Nothing below an 82A hardness or higher for outdoor. Below that is 80A, for indoors. For 190lb skating, skating an 82A hardness, is not the same as someone who’s 150lb. so remember that your weight does matter.

Sometimes FIRM and XFIRM are used instead of durometer. The higher the number the harder the wheel. Hard wheel is more durable and last longer but you’ll feel the bumps.

Worth noting though that hardness is not everywhere when it comes to speed, because these ratings only measure the hardness of the outer core part.

What About The Hub?

Refers to the centre part of the wheel where the bearings reside, there’s two basic sizes, there’s a microhub and a standard hub. The more current models only have standard hub, only old ones have the microhub.

When Should I Get New Wheels For My Inline Skates?

There’s only a couple of reasons really:

  • Wheels are worn down one side. Or they could be worn down both sides if you’ve been rotating them around.
  • You want to get better performance by changing the wheel size of hardness.
  • You want to change the colour so you look cool (technically you could have this reason too)

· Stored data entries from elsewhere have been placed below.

Measured properties

formula	quadrupole splitting (measured) [mm/s]
AlFeF5(H2O)2 (second of two fitted Fe2+ sites, for Fe, 76 K)	2.6
Al13Fe4 (monoclinic, approximate, larger of two fitted doublets, for Fe)	0.4
Nd3Fe24.5Cr4.5 (Fe site group 4 of 5, for Fe, 4.2 K)	0.05
Y2Fe14B (16k2 site, for Fe, 298 K)	0.06
MnFe2(PO4)2(OH)2(H2O)6 (manganostrunzite, Fe3+, Fe(2) site, for Fe, 298 K)	0.63
Mn1.98Fe0.02Sb (from magnetically split spectrum, depends on spin direction, for Fe, 80 K)	0.1
Fe2O3 (powder, hematite, natural, in sedimentary rock, possibly Al/Ti substituted, for Fe, 78 K)	0.19
CoFeF5(H2O)7 (Fe3+ in FeF5(OH2) octahedra, for Fe, 297 K)	0.59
By experiment, one obtains for Pt0.890W0.053Re0.057 (273 K) a resistivity of 84 μΩ cm.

Values from experiment

[experimental] Ca5Ge3 (I4/mcm, Cr5B3 type): unit cell = a = 7.74 Å, c = 14.66 Å
[experimental] PuSe (Fm-3m, NaCl type): unit cell = a = 5.77 Å
[experimental] MnS (P63mc, γ, B4): unit cell = a = 3.99 Å, c = 6.47 Å
[experimental] SrBiO3 (monoclinic): unit cell = a = 5.948 Å, b = 6.095 Å, c = 8.485 Å
[experimental] CdSe (F-43m, sphalerite): unit cell = a = 6.084 Å
[experimental] MnSO4 (powder, α): unit cell = b = 8.042 Å
[experimental] CeB4 (tetragonal): unit cell = a = 7.202 Å, c = 4.093 Å
[experimental] Ca2NaZrSi2O8F (hjortdahlite, triclinic): unit cell = a = 10.91 Å, b = 10.29 Å, c = 7.32 Å
[experimental] AuTbCu4 (F-43m, AuBe5 type): unit cell = a = 7.175 Å
[experimental] LaSbTe3 (R-3m, Bi2Te2S type): unit cell = c = 29.42 Å
[experimental] PuF6: unit cell = a = 9.889 Å, b = 8.962 Å, c = 5.204 Å
[experimental] ZrMoFe (P63/mmc, polycrystal, C14 Laves): unit cell = c = 8.44 Å
[experimental] Mo6SrS8 (powder, triclinic low-temperature form, triclinic cell, angles 89.246, 89.304, 88.169 deg, 20 K): unit cell = a = 6.481 Å, b = 6.572 Å, c = 6.611 Å
[experimental] PbBi2Te4 (trigonal): unit cell = c = 41.677 Å
[experimental] Cs0.57Rb0.43NiF3 (R-3m, 9L perovskite, BaRuO3 type): unit cell = a = 6.04 Å, c = 22.14 Å
[experimental] ZnTe (zincblende, 298 K): unit cell = a = 6.101 Å
[experimental] BaMn2FeO(Si2O7)(OH) (orthoericssonite): unit cell = a = 20.23 Å, b = 6.979 Å, c = 5.392 Å
[experimental] Co(OH)1.5Br0.5 (II): unit cell = a = 5.79 Å, b = 6.43 Å, c = 5.9 Å
[experimental] Fe2Ce2S5 (orthorhombic): unit cell = a = 3.952 Å, b = 16.33 Å, c = 11.26 Å
[experimental] Sr8Ga13.82Si32.18 (Pm-3n, powder, type I clathrate, 298 K): unit cell = a = 10.455 Å
[experimental] H4SiMo12O40(H2O)14 (triclinic): unit cell = a = 20.25 Å, b = 19.29 Å, c = 22.54 Å
[experimental] CsGeCl3 (perovskite type): unit cell = a = 5.47 Å
[experimental] AlP (zincblende): unit cell = a = 5.451 Å
[experimental] Rb2KC60 (fcc, sample No. 2 of two with same nominal composition): unit cell = a = 14.364 Å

Different Wheels For Different Types Of Skating

Aggressive inline skating wheels

Aggressive inline skating favours control, the ability to accelerate quickly and room to grind along rails, over speed over long distances. So the wheels are small, hard, and have a flat profile much like skateboard wheels do.

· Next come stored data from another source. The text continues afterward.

Rb3Cu8S6 is a metal, with no bandgap. For KGaSnS4, the bandgap is approximately 2.1 eV. How wide is the bandgap in Li2PbGeS4? It's approximately 2.41 eV. The valence and conduction bands of BaHgSnS4 are separated by approximately 2.77 eV.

Another example is BiSbYO₄Cl, with a band gap of 2.35 eV.

Gd₂InSbO₇ is a semiconductor whose band gap is 2.9 eV.

Eg(Ag₃SbS₃) = 1.8 eV.

Take the band gap of Mg(SbO₃)₂ to be 4.05 eV.

LaSb is a metal, with no band gap.

Ag₃Sb has no band gap: it is a metal.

These are 54mm and 59mm, but nowadays some are skating on slightly larger as well, up to 72mm in size. The hardness is always around 88a or 90a. These wheels are short, wide with a rounded profile and a solid core.  

People sometimes put smaller wheels or no wheels in the middle to help them grind, but this is going to mean it’s harder to actualy skate around because you don’t have all four wheels helping you gain speed, more effort and energy on your part.

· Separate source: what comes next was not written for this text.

Some typical values of the energy gap are 0 eV for UIn3, 0 eV for UIr, 0 eV for UNi2In and 0 eV for UPt3.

You can have really small rocker wheels which are for the inside two wheels which people sometimes have to help them grind, these can be around 45mm – 49.5 mm.

Recreational skating wheels

Recreational skates are between 70mm and 78mm wheels, and they have hardness between 60A and 80A. That’s because they’re outside and you want to go fast, but you’re not going crazy and odnt want to be so high off the ground so as to lose stability. They’re basically all purpose really.

Freestyle skate wheels

So these are the skates you can both skate around the city just like recreational, but you’ve better upgrade abilities via the frame and you can fit bigger wheels if you want, and these are the ones you see being used in slalom through those little cones. Slalom can be between 72 – 80mm, average height and rounded for manoeuvrability, whilst also maintaining grip.

Fitness skating wheels

So this is getting a bit more serious so you should be good by this point, able to deal with bigger wheels. 76 – 90mm for serious fitness skating, along with this taller height they have a slightly thinner profile and are made for more distance.

Speed skates

Now you’re getting into big territory. With between 90mm and 110mm, the smallest wheels are as big as the biggest fitness skate wheels. These are thin and more tapered for speed.

Hockey skates

72mm and 80mm, and 72A – 74A for maximum grip and maneuverability

Related Questions

What about wheel profiles? The profiles of the wheels do vary: aggressive skates are the “flattest” because they offer good grip and stability that way, as well as good acceleration. Whereas speed skate wheels are the thinnest for maximum speed.

Do wheels vary in width? Not really, the industry standard is 24mm thick, whether its an aggressive or a speed skate wheel.